The Lenni twins behaved beautifully and sewed politely through several layers of glazed chintz backing fabric, second grade wadding and IKEA black calico. We had the brilliant idea of recycling the practice piece of the previous day as the wadding and just sewed on top with a new piece of black. Ferret and I even had a quilting race on video for P&Q Magazine. An over enthusiastic child derailed one of the Lennis by pulling down on the handles and quilting in a scribble at top speed as her father watched with pride. It was soon all sorted out and there were no other near dramas. Many people said they would never have anywhere enough space to put a longarm in their homes so I was glad that I had not brought my bigger Millennium as most of the visitors would have found the size of its frame intimidating. I really liked using the smaller machines – they were easy to set up and really responsive. As I always quilt freehand from the front I did not pay much attention to the handles at the back until an existing Lenni owner pointed out that they were actually the wrong way round.

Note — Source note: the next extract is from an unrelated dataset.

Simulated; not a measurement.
{"formula": "PbO", "space_group": "Fmm2", "property": "Bader charges", "method": {"name": "r²SCAN+rVV10, with Bader's analysis of the density", "program": "our DFT code", "known_error": "In our tests on over 100 crystals, our DFT code's and VASP's mean charges of an element differed by 0.01 e in the median, and by about 0.3 e at most, in perchlorates, where our DFT code's match a calculation with all the electrons."}, "notes": ["A Bader charge is not an oxidation state: in a salt it's usually smaller, and in an alloy it also counts how the atoms share the space.", "Our own script averages the atoms' charges, and gives any maximum of the density on a bond between two like atoms of a non-metal or metalloid to those atoms.", "The values leave out spin–orbit coupling.", "The remaining notes are on the crystal's structure and ground state.", "The gap in r²SCAN+rVV10 is typically 20 to 30% too narrow, by our tests.", "With spin–orbit coupling a gap in r²SCAN+rVV10 is usually too narrow, so it needn't be nearer the real one than the gap without."], "caution": "The crystal's structure or ground state is in some doubt; see the notes after the results.", "structure": {"cell": {"a": 4.869, "b": 13.786, "c": 5.052}, "sites": [["Pb", "8c", 0, 0.1493, 0], ["O", "8c", 0, 0.1909, 0.447]], "relaxed_in": "r²SCAN+rVV10", "starting_structure": "a calculated one from the Open Quantum Materials Database"}, "values": {"mean_charges_e": {"Pb": 1.24, "O": -1.24}, "mean_basin_volumes_Å3": {"Pb": 27.7, "O": 14.0}}, "ground_state": {"method": "r²SCAN+rVV10", "program": "our DFT code", "energy_above_hull_meV_per_atom": 69, "magnetic_order": "none"}, "notes_on_the_results": {"notes": ["The remaining notes are on the crystal's structure and ground state.", "The crystal lies 69 meV per atom above another structure of this formula, a measured one (COD 9012701) in space group P4/nmm."]}, "run_times": {"this_property": ["Our DFT code, r²SCAN+rVV10 single point with Bader charges (4 atoms, 432 k-points): 13 s on 4 vCPUs (AMD EPYC)."]}}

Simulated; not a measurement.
{"formula": "LaCu2Ga", "space_group": "P6_3/mmc", "property": "optical response and colour of a metal", "method": {"name": "r²SCAN", "program": "dft", "known_error": "In our tests on 21 metals, its reflectance near 633 nm missed the measured one by 4 percentage points in the median, but by 19 to 28 in copper, TiN and AuAl₂, and in an earlier test by 38 in VN."}, "notes": ["The spectrum is that of independent particles, without local fields or spin–orbit coupling. The free electrons' damping isn't calculated, but taken as 0.1 eV. The transitions between bands are smeared by 0.1 eV, and their lifetimes, which would smooth peaks and dips, are left out.", "A reflectance is a flat surface's at normal incidence, and the colour is that of its mirror reflection in daylight. They and ε are means over polarisations. The film is free-standing and has that mean ε, and the sunlight is AM1.5G. The sphere is far smaller than the wavelength, and a value for a range is a mean over photon energy.", "r²SCAN puts the filled d bands of Cu too high, so any transitions from them begin too low, in a true metal by some tenths of an eV. These are the figures of the magnetic order that is given, and can change much with that order. The plasma energy and colour can be far off if the moments are false. r²SCAN misplaces the f levels of La, so the transitions from or to them are unreliable.", "The lowest plasmon is taken as the first energy at which ε₁ rises through zero with an ε₂ under 2, or under 5 if that zero is sharp. The strongest peak of energy loss can lie far higher. Over 8 eV ε₁ often grazes zero, so the plasmon can be many eV wide, and another zero could have counted. Its energy hasn't been tested against measurement."], "caution": "The crystal's structure or ground state is in some doubt; see the notes after the results.", "structure": {"cell": {"a": 4.225, "c": 10.096}, "sites": [["La", "2c", "1/3", "2/3", 0.25], ["Cu", "4f", "1/3", "2/3", 0.5464], ["Ga", "2a", 0, 0, 0]], "relaxed_in": "r²SCAN", "starting_structure": "a calculated one from the Alexandria database"}, "values": {"unscreened_plasma_energy_of_free_electrons_eV": 4.44, "least_unscreened_plasma_energy_over_polarisations_eV": 3.24, "polarisation_of_plasmon_and_onset": "across c", "lowest_plasmon_eV": 12.57, "interband_onset_eV": null, "reflectance_percent": {"450 nm": 45, "550 nm": 59, "633 nm": 59, "650 nm": 59}, "permittivity_at_633_nm": {"ε1": -6.3, "ε2": 16}, "interband_ε2": {"0.5 eV": 69, "0.75 eV": 34, "1 eV": 25, "1.25 eV": 23, "1.5 eV": 23, "2 eV": 15, "3 eV": 7.8, "5 eV": 6.1}, "plasmonic_quality_−ε1/ε2_at_633_nm": 0.4, "colour_CIELAB": {"L*": 81, "a*": -3, "b*": 12, "C*": 12}, "sunlight_absorbed_by_an_opaque_piece_percent": 39, "daylight_through_a_10_nm_film_percent": 34, "width_of_hyperbolic_range_eV": 0.0, "absorption_of_a_small_sphere_in_water_um2_per_um3": {"400 to 700 nm": 24, "700 to 1350 nm": 5.4}, "mean_interband_ε2_from_800_to_2500_nm": 31}, "ground_state": {"method": "r²SCAN", "program": "dft", "energy_above_hull_meV_per_atom": 47, "magnetic_order": "ferromagnetic", "kind_of_order_is_decided_in_this_method": false}, "notes_on_the_results": {"notes": ["The free electrons' plasma energy is 4.44 eV (4.9 across c and 3.2 along c). The plasmon is given for light polarised across c, where the crystal conducts best. That polarisation's ε₁ first rises through zero at 3.49 eV, but with an ε₂ of 5.5 that is too damped to count as a plasmon. The lowest zero that is sharp, or has little loss, is the plasmon at 12.57 eV.", "Up to 8 eV, the mean ε₂ of the transitions between bands has a local peak of 10 at 4.3 eV. For light polarised across c, the ε₂ of the transitions between bands is already over 1 at 0.3 eV, the lowest energy that is looked at, so no onset is given. A clear window, in which it stays under 1 just above the plasmon, is looked for only where the plasmon lies under 5 eV.", "At 633 nm, depending on the polarisation, it reflects 62% across c and 53% along c, a contrast of 8 points by the unrounded values.", "Between 0.5 and 5 eV, a small sphere of it in water absorbs with its most prominent peak at 3.40 eV, where its cross-section for each volume is 42 μm² per μm³ and ε is −0.80 + 5.8i for the polarisation that absorbs most. By 5 eV that cross-section has risen further, to 79. The sphere's plasmon needs ε₁ near −3.5 and a small ε₂.", "From 2.36 eV to 3.48 eV, ε₁ is negative for one polarisation and positive for another, and that is the widest of several such stretches. But to count as hyperbolic it has to be larger in size than ε₂ in both, and no such range is 0.05 eV wide. Within that stretch it comes nearest at 2.87 eV, where ε is −3.1 + 7.7i across c and 3.4 + 8.2i along c.", "The remaining notes are on the crystal's structure and ground state.", "The magnetic order is undecided, since the lowest states are too close to rank with confidence. DFT often gives a metal weak moments that the real one lacks, so this one's may not be real."]}, "run_times": {"this_property": ["r²SCAN single point with independent-particle optics (8 atoms, 720 k-points, 134 bands, k·p interpolation between the k-points, spin-polarised): 3.5 min on 4 vCPUs (AMD EPYC)."]}}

I attended the International Evening Fashion Show with Ellen where the outfits made by teams of Russian and British quilters were absolutely stunning and Ferret’s work was particularly impressive. However, the organisation and scoring of the event were painfully reminiscent of the worst aspects of the Eurovision Song Contest.
Every now and then people would glance at my gold Doc Martens and nudge their friends, maybe having read about their wearer in P&Q Magazine. As the week wore on it became increasingly difficult to look cool as I had stupidly worn fishnets with them on the first day of the show and got a nasty blister that made me hobble. I was really not pleased when I decided to walk to the NEC after being told that it was a mere 5 minutes away and 45 minutes later seemed to have taken the most circuitous route possible. I started to use White Van language again as I had planned to look at the show quilts in a leisurely manner before the show opened.
Once I eventually looked at the show quilts I decided that my taste has changed dramatically since I first attended. I was admiring more abstract pieces because of the quilting. I was asked why I had not entered the competions with any of the Yurt Panels or LSD and my pathetic excuse was that I had been a bit busy. This was the first year that I have felt that my work is now on a par with some of the good stuff so I really will have to make more effort to enter next year.
The show was great fun but exhausting. Whenever I am in Quilt Show mode I go to bed late and wake up around 5.30am. I have received invitations to go to shows in Europe if I can afford the time and expense. I will really need to see if the enthusiastic quilters from the show go ahead and place machine orders. The costs of attending events such as this are substantial and need to be profitable to make it all worthwhile. My stand was very well received and many people complained bitterly that the Yurt was absent from the show. This makes me even more determined to take one to America AND exhibit one in Europe. I can see a busy spell coming up after I get back home on Monday night!